Say how many lines of the listing below hold the word "orthorhombic". Give only that number.

» SOURCE MATERIAL:
■ ■ ■ ■ ■ ■ ■
Calculated properties

Within HSE06, interstitial N in monoclinic HfO2 (space group P21/c) (net spin 0 μB at charge -1 and 1 μB at charge -2) (remark: one charge is never the lowest (negative U); one vibration describes it poorly; the host also self-traps holes; such values missed their lab check) is found to have a full width at half maximum of the emission band at 0 K for hole capture at charge -2 of 0.56 eV.
Within HSE06, Mg on Si's site next to a vacancy of N in beta-Si3N4 (space group P63/m) (on the N site with 3 Si neighbours at a mean 1.74 Å, net spin 1 μB at charge -2 and 0 μB at charge -3) (remark: the pair isn't bound at some charges; such values missed their lab check) is found to have a full width at half maximum of the emission band at 0 K for hole capture at charge -3 of 0.56 eV.
Within r2SCAN, interstitial iron in 4H-SiC (N↑ − N↓ equivalent to 1 μB at q = -1 and 0 μB at q = -2) (remark: such values missed their lab check) is found to have a full width at half maximum of the emission band at 0 K for hole capture at charge -2 of 0.37 eV.
Within HSE06, Ga on N's site in wurtzite GaN (space group P63mc) (net spin 0 μB at charge +4 and 1 μB at charge +3) (remark: one charge is never the lowest (negative U); such values missed their lab check) is found to have an emission linewidth at 0 K for electron capture by the +4 charge state of 0.38 eV.
Within HISS, a substitutional boron impurity adjacent to a substitutional indium impurity in diamond cubic Si (space group Fd-3m, cubic) (N↑ − N↓ equivalent to 0 μB at q = 0 and 1 μB at q = -1) (remark: the spin is unsure; such values missed their lab check) is found to have an emission linewidth at 0 K for electron capture by the 0 charge state of 0.16 eV and a full width at half maximum of the emission band at 0 K for hole capture at charge -1 of 0.10 eV.
Within r2SCAN, Os on Si's site in alpha-quartz SiO2 (space group P3221) (net spin 2 μB at charge -2 and 3 μB at charge -3) (remark: a lower electronic state was found; an unsure charge correction; such values missed their lab check) is found to have a full width at half maximum of the emission band at 0 K for hole capture at charge -3 of 0.58 eV.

ordered In0.75Al0.25P0.75As0.25 in No. 156, -2.25% (0001) biaxial strain by HSE06 -> cell length a 4.028 Å, cell parameter along the c axis 13.73 Å, ρ 4.642 g/cm^3, mean distance to the closest neighbouring atom 2.473 Å, minimum first-shell distance around Al 2.367 Å, maximum distance from Al to its first-shell neighbors 2.433 Å
InGaZnO4 in No. 160, +3% (11-20) biaxial strain by r2SCAN -> cell length a 3.372 Å, cell parameter along the c axis 26.58 Å, ρ 6.159 g/cm^3, mean distance to the closest neighbouring atom 2.009 Å, minimum first-shell distance around In 2.196 Å, maximum distance from In to its first-shell neighbors 2.250 Å [lab value: InGaZnO4 (R-3m): density 6.1 g/cm³ (single crystal, epitaxial film, X-ray reflectivity)]
BaAgSb in P-6m2 by r2SCAN -> cell length a 4.847 Å, cell parameter along the c axis 14.11 Å, ρ 6.369 g/cm^3, mean distance to the closest neighbouring atom 3.081 Å
NbMo2Pt2Al4 in No. 21, under an applied pressure of 4 GPa by r2SCAN -> cell length a 4.718 Å, b 8.425 Å, cell parameter along the c axis 6.897 Å, ρ 9.484 g/cm^3, mean distance to the closest neighbouring atom 2.621 Å
Sr2SnO4 in No. 138, +1% uniaxial deformation along [001] by HSE06 -> cell length a 5.763 Å, cell parameter along the c axis 12.59 Å, ρ 5.684 g/cm^3, mean distance to the closest neighbouring atom 2.162 Å, minimum first-shell distance around Sn 2.038 Å, maximum distance from Sn to its first-shell neighbors 2.063 Å
RhLi7 in No. 225 by PBEsol -> cell length a 7.857 Å, ρ 2.074 g/cm^3, mean distance to the closest neighbouring atom 2.778 Å
ordered Cd0.125Hg0.375Zn0.5Se in No. 156 by HSE06 -> cell length a 4.189 Å, cell parameter along the c axis 27.57 Å, ρ 6.373 g/cm^3, mean distance to the closest neighbouring atom 2.535 Å
ZrNiSi in Pnma by r2SCAN -> cell length a 6.467 Å, b 3.801 Å, cell parameter along the c axis 7.250 Å, ρ 6.633 g/cm^3, mean distance to the closest neighbouring atom 2.471 Å [lab value: a = 6.47, b = 3.815, c = 7.263 Å (quoted from experiment, on the paper's own axes)]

Computed values

According to rev-vdW-DF2, the band of the torsion of OH bonded to Si (one mode per cell) at the reacting site after the step O-SiH3* + H2O → O-SiH2(OH)* + H2 (earlier: SiH3(NiPr2) binds at O-H and loses NiPr2 as HNiPr2) on SiO2(101) (α-cristobalite, 4.9 single silanols/nm²) (1.6 nm² surface cell) (remark: such values missed their lab check in r2SCAN+rVV10; the product may have lower forms; less sure, as it couples to atoms that were held) has a harm. freq. of 604 cm⁻¹. At the r2SCAN+rVV10 level, the band of the rock of CH3 bonded to C (mixed with the rock of CH3 bonded to N; C-C stretch of CH3 bonded to C; the highest in wavenumber of 3 such; 4 modes per cell) at the reacting site after the step O-H* + Hf(NEtMe)4 → O-Hf(NEtMe)3* + HNEtMe on dimerized Si(100)-(2×1) slab with one Si–OH and one Si–H bond per dimer (all Si–OH on the same side of the row) (1.2 nm² surface cell) (remark: the product may have lower forms) shows an ω_harm (intensity-weighted mean) of 1089 cm⁻¹ and a harmonic freq. (deuterated, H → D) of 886 cm⁻¹.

First-principles data

Compound, Space group, System, Functional, Remark, Result
fcc Ar, Fm-3m, -, rVV10, doubtful, harmonic average of the effective mass of holes over crystal directions 2.316 m0
intermetallic La4Pd3Rh, "P-1, no. 2", "P1 ordered phase, 50% dissimilar pairs", DFT-r2SCAN, -, density 8.075 g/cc; mean nearest-neighbour (NN) spacing 2.968 Å; lattice constant a 7.458 Å; cell parameter along the b axis 7.473 Å; lattice parameter c 7.954 Å
BaVNiP2, I-4m2, -, DFT-HSE06, doubtful: it includes the strain energy of another functional's geometry, ΔE_f -1.05 eV per atom
Te3As4, "R-3m, no. 166", "(0001) biaxial strain, ε_∥ = +2.4%, ε_⊥ = 0", r²SCAN+D4, -, density of states within about 0.2 eV of the Fermi energy 0.065 states/eV per atom
TiSiSe, "P4/nmm, no. 129", -, DFT-PBEsol, -, density 5.441 g/cc; mean nearest-neighbour (NN) spacing 2.570 Å; lattice constant a 3.468 Å; lattice parameter c 7.865 Å; average of the 8 shortest interatomic distances from the Si site 2.554 Å
BeSe (beryllium selenide), "P6_3/mmc, no. 194", -, DFT-HSE06, -, atomic volume 14.6 Å^3/atom
C10H6B2F4N4, "C2/m, no. 12", under 6 GPa pressure, HSE06+D3(BJ), without LO-TO splitting, maximum zone-center phonon frequency (no LO-TO splitting) 3548 cm-1
In5N3As2, "C2, no. 5", -, PET-OMat-S (machine-learned potential), without LO-TO splitting, maximum zone-center phonon frequency (no LO-TO splitting) 477 cm-1
FeB2 (iron boride), "P6/mmm, no. 191", with the lattice vectors of AlB2, vdW-DF2, -, total magnetic moment per atom 0.93 μ_B/atom
Ge7C, "Pm, no. 6", -, SevenNet-0 (machine-learned potential), doubtful: it relaxed to a cell whose proportions differ from the given one's by over 8%; without LO-TO splitting, maximum zone-center phonon frequency (no LO-TO splitting) 544 cm-1
Ba2Fe2OSe2F2, "I4/mmm, no. 139", -, DFT-r2SCAN, -, computed VBM–CBM gap 0.00 eV
BaMnCO3F2, P63/m, spins alternating (0001) planes, DFT-HSE06, -, total magnetic moment per atom 0.00 μ_B/atom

[r²SCAN] Au4Cd9 (space group No. 217), no spin: formation energy = -0.11 eV/atom
[r²SCAN] alpha-MgAgSb: formation energy = -0.26 eV/atom
[r2SCAN+rVV10] LiAgO2 (space group No. 62): formation energy = -0.86 eV/atom
[HSE06+D3] Sc3AsSe2I2 (space group No. 71): formation energy = -1.69 eV/atom
[r²SCAN] Ti28Al16N17 (space group No. 156): formation energy = -1.32 eV/atom
[r²SCAN] BiSbO3 (space group No. 76): formation energy = -1.34 eV/atom
[r²SCAN] Cs2AlH5 (space group No. 107): formation energy = -0.31 eV/atom
[r²SCAN] Cd2ScTaO6 (space group No. 14): formation energy = -2.60 eV/atom
[r2SCAN+rVV10] RbGeI3 (space group No. 9): formation energy = -0.88 eV/atom
[r²SCAN] Cs2BeTiO4 (space group No. 44): formation energy = -2.59 eV/atom
[r2SCAN+rVV10] Zn2(AsO4)(OH) (space group No. 58): formation energy = -1.52 eV/atom [experiment: formation enthalpy = -1402 kJ/mol (powder, 298.15 K, acid-solution calorimetry in 5 N HCl)]
[r²SCAN] LaIrH2 (space group No. 63): formation energy = -0.70 eV/atom
[r2SCAN+rVV10] YAg (space group No. 63): formation energy = -0.29 eV/atom [experiment: YAg (Pm-3m): formation enthalpy = -53.6 kJ/mol, or -0.278 eV/atom]
[PBE+D3] SbSeI (space group No. 62): formation energy = -0.33 eV/atom [experiment: formation enthalpy = -77.31 kJ/mol (powder, 298 K, electromotive force)]
[r²SCAN] La2CH2 (space group No. 164): formation energy = -0.46 eV/atom
[r²SCAN] CsCl-type RuAl: formation energy = -0.71 eV/atom [experiment: formation enthalpy = -120 kJ/mol]
[r²SCAN] Bi2InTe4I (space group No. 12): formation energy = -0.33 eV/atom
[r²SCAN] La2NiPt (space group No. 38): formation energy = -0.76 eV/atom
[r2SCAN+rVV10] Cs2TiS3 (space group No. 63): formation energy = -1.66 eV/atom
[r2SCAN+rVV10] VO2(ClO2) (space group No. 36): formation energy = -1.27 eV/atom
[r²SCAN] Ta2MoSn (space group No. 131): formation energy = -0.09 eV/atom
[r²SCAN] Ca2Ga2Te (space group R-3m): formation energy = -1.07 eV/atom
[r²SCAN] ScFeB4 (space group No. 65): formation energy = -0.63 eV/atom
[r²SCAN] Ba2GaSn (space group Amm2): formation energy = -0.67 eV/atom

Simulation summary

r2SCAN run on double perovskite Ca2GdTaO6, (001) surface plane (remark: from the mean of two faces 1.0 eV apart; about 0.8 eV more on a face of like energy) finished: electron affinity χ from a semilocal functional = 1.08 eV, semilocal ionization energy = 5.37 eV
r2SCAN+rVV10 run on cubic beryllium telluride (space group F-43m), (110) surface plane finished: electron affinity χ from a semilocal functional = 3.14 eV, semilocal ionization energy = 5.43 eV
r2SCAN+rVV10 run on orthorhombic F7 Hf1 Ni1 (space group P212121), (001) surface plane finished: electron affinity χ from a semilocal functional = 9.46 eV, semilocal ionization energy = 10.22 eV
r2SCAN+rVV10 run on monoclinic Bi1 O8 Sb1 Sc2 (space group P2/c), (21-1) surface plane (remark: about 2.1 eV less on a face of like energy) finished: electron affinity χ from a semilocal functional = 5.77 eV, semilocal ionization energy = 7.86 eV
r2SCAN+rVV10 run on monoclinic bismuthyl nitrate (space group P21/m), (001) surface plane (remark: about 1.0 eV more on a face of like energy) finished: electron affinity χ from a semilocal functional = 3.94 eV, semilocal ionization energy = 6.94 eV
r2SCAN run on monoclinic rubidium orthoborate (space group P21/c), (10-2) surface plane finished: electron affinity χ from a semilocal functional = -0.60 eV, semilocal ionization energy = 2.61 eV
r2SCAN run on Cs3BS3 (space group P21/c), (100) surface finished: electron affinity χ from a semilocal functional = 0.32 eV, semilocal ionization energy = 3.39 eV
r2SCAN run on orthorhombic barium digermanate (space group Cmce), (001) surface plane finished: electron affinity χ from a semilocal functional = 2.18 eV, semilocal ionization energy = 5.01 eV
r2SCAN+rVV10 run on monoclinic In1 N1 O4 (space group P21/c), (001) surface plane finished: electron affinity χ from a semilocal functional = 6.12 eV, semilocal ionization energy = 8.93 eV
r2SCAN+rVV10 run on monoclinic Cs1 Mg1 Si1 Te3 (space group P21/c), (011) surface plane finished: electron affinity χ from a semilocal functional = 2.13 eV, semilocal ionization energy = 4.42 eV
r2SCAN run on trigonal Ca4 O9 Ta2 (space group P-3c1), (0001) surface plane finished: electron affinity χ from a semilocal functional = -1.18 eV, semilocal ionization energy = 3.90 eV
r2SCAN+rVV10 run on monoclinic Al1 La3 S6 Se1 Zn1 (space group P21), (001) surface plane finished: electron affinity χ from a semilocal functional = 3.22 eV, semilocal ionization energy = 5.75 eV
r2SCAN+rVV10 run on monoclinic F4 In1 O2 Sb1 (space group P21/c), (001) surface plane (remark: from the mean of two faces 0.7 eV apart) finished: electron affinity χ from a semilocal functional = 6.49 eV, semilocal ionization energy = 8.92 eV
r2SCAN+rVV10 run on cubic Na1 Pr1 Te2 (space group Fd-3m), (100) surface plane (remark: 4f levels left out) finished: electron affinity χ from a semilocal functional = 3.72 eV, semilocal ionization energy = 5.00 eV
r2SCAN+rVV10 run on InAsSe3 (space group Cmc21), (010) surface finished: electron affinity χ from a semilocal functional = 4.64 eV, semilocal ionization energy = 5.51 eV
r2SCAN+rVV10 run on orthorhombic cadmium diphosphide, (100) surface plane finished: electron affinity χ from a semilocal functional = 3.24 eV, semilocal ionization energy = 4.82 eV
Calculated properties

formula	system	theory	remark	result
bixbyite In₂O₃	F interstitial defect	DD-RSH-CAM	a lower state may be missing; the host's gap may be too wide; this method missed its lab check	transition level above valence band (0/-1) 1.95 eV; transition level below conduction band (0/-1) 1.72 eV
Pt_4 cluster adsorbed on a freestanding MoS₂ monolayer with a top-side S vacancy concentration of 1/16	lowest form found, unreacted with the surface	rev-vdW-DF2	the same calculation in r2SCAN+rVV10 missed its lab check	energy per atom relative to the bulk metal 1.34 eV
Si(001) channel with La-doped HfO₂/SiO₂ as gate dielectric	Si dangling bond (backed by two Si and one O) (charge 0; spin moment 1 μB; 0.5 Å into the Si from the Si/SiO2 interface at the channel's upper face; nearest its centre are Si at 0.0 Å, O at 1.7 Å and Si at 2.3 Å) in a stack	PBEsol on HSE06 geometries	atoms' shifts narrowly missed their lab check; one small model of the interface	initial-state Si 2p binding-energy shift caused by the defect (one atom 3.7 Å from the defect's centre) 0.01 eV; initial-state O 1s binding-energy shift caused by the defect (one atom 3.8 Å from the defect's centre) -0.01 eV; initial-state Si 2p binding-energy shift caused by the defect (one atom 3.8 Å from the defect's centre) -0.01 eV; initial-state Si 2p binding-energy shift caused by the defect (mean over 3 atoms 3.9 Å from the defect's centre) 0.00 eV; initial-state O 1s binding-energy shift caused by the defect (one atom 4.0 Å from the defect's centre) 0.00 eV; initial-state O 1s binding-energy shift caused by the defect (one atom 4.1 Å from the defect's centre) -0.01 eV
amorphous InGaZnO4	O atom (neighbours Ga at 1.93 Å (which has 6 O), Zn at 1.94 Å (5 O), In at 2.07 Å (5 O)), defect-free, quenched sample 5, 1 eV broadening, energy scale calibrated to ZnO's measured peak	LAK with a full core hole on r²SCAN geometries	such values missed their lab check; a learned potential made the glass	onset of the O K-edge absorption (where the cross-section reaches 0.25 Mb) 531.53 eV; centroid of the O K-edge absorption (over 528 to 548 eV) 538.66 eV; peak energy of the O K-edge absorption (1st of 3 peaks) 534.4 eV; peak energy of the O K-edge absorption (2nd of 3 peaks) 540.6 eV; peak energy of the O K-edge absorption (3rd of 3 peaks) 546.3 eV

- MgFe2B2 (I4/mmm): r2SCAN net spin moment 0.0 Bohr magnetons per atom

Computed values

DFT (LDA) gives hexagonal Rb2NaBi (space group #194) (same cell size and shape as K2NaBi) an elastic stiffness coefficient c33 of 45.59 GPa, an elastic stiffness coefficient c44 of 7.79 GPa, a ν (Hill average) of 0.290, a polycrystalline longitudinal elastic wave velocity vl of 2.755 km/s, a polycrystalline transverse sound velocity of 1.498 km/s and a θD from the mean sound velocity of 150.5 K.
DFT-PBEsol predicts that tetragonal NiAl2B2 (space group #127) (remark: doubtful) has an elastic stiffness coefficient c33 of 338.3 GPa.
DFT-PBEsol gives hexagonal NbAuMg (space group #194) an elastic stiffness coefficient c33 of 263.6 GPa, an elastic stiffness coefficient c44 of 21.32 GPa, a ν (Hill average) of 0.366, a polycrystalline longitudinal elastic wave velocity vl of 4.243 km/s, a polycrystalline transverse sound velocity of 1.950 km/s and a θD from the mean sound velocity of 253.6 K.
DFT-PBEsol predicts that YPdSi (space group P63/mmc) has an elastic stiffness coefficient c33 of 93.28 GPa, an elastic stiffness coefficient c44 of 58.41 GPa, a ν (Hill average) of 0.305, a polycrystalline longitudinal elastic wave velocity vl of 5.114 km/s, a polycrystalline transverse sound velocity of 2.710 km/s and a θD from the mean sound velocity of 339.2 K.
{"compound": "NaNbO2S", "space_group": "P4/mmm", "system": "at 5 GPa", "method": "B3LYP+D3(BJ)", "theoretical bandgap [eV]": 2.1}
Crystal; Symmetry; Case; Method; Remark; Result
Hf2Zr3N4; P-3m1; at 6 GPa; MACE-MPA-0 (machine-learned potential); -; mean atomic volume 12.9 Å³ per atom
Ge1 Pb3 Se4; R-3m; -; r²SCAN; -; mean atomic volume 27.6 Å³ per atom
Cu4 O5 Sn1; I4/m; -; HSE06; -; computed E_gap 0.00 eV
Se2 Si1 Ta1; P63/mmc; -; HSE06; -; mean atomic volume 20.9 Å³ per atom
As1 Cl2 P1 Te2; Cm; -; HSE06+D3(BJ); -; bulk modulus B0 26 GPa
MgAg2SiS2TeSe; Cc; -; r²SCAN; -; electron band mass 0.60 mₑ
Au3 Mg2 Pd1 Zn10; Cm; -; HSE06; doubtful: it includes the strain energy of another functional's geometry; formation energy per atom -0.26 eV/atom
Ag2 As2 Ba1 Ca1; P-3m1; uniaxially strained by +1.5% along [11-20]; HSE06; -; average lateral strain -0.415 %
Ti4AlC2S; P-6m2; -; PBEsol+DMFT; -; "long-time d-shell moment in the paramagnet (maximum over sites) 0.060 μB; largest instantaneous d-electron local moment 1.552 μB; effective mass enhancement 1.113"
Ga1 Ni1 Zr4; P4/mcc; -; r²SCAN; -; mean atomic volume 19.4 Å³ per atom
■ ■ ■ ■ ■ ■ ■
» RESPONSE AREA:
3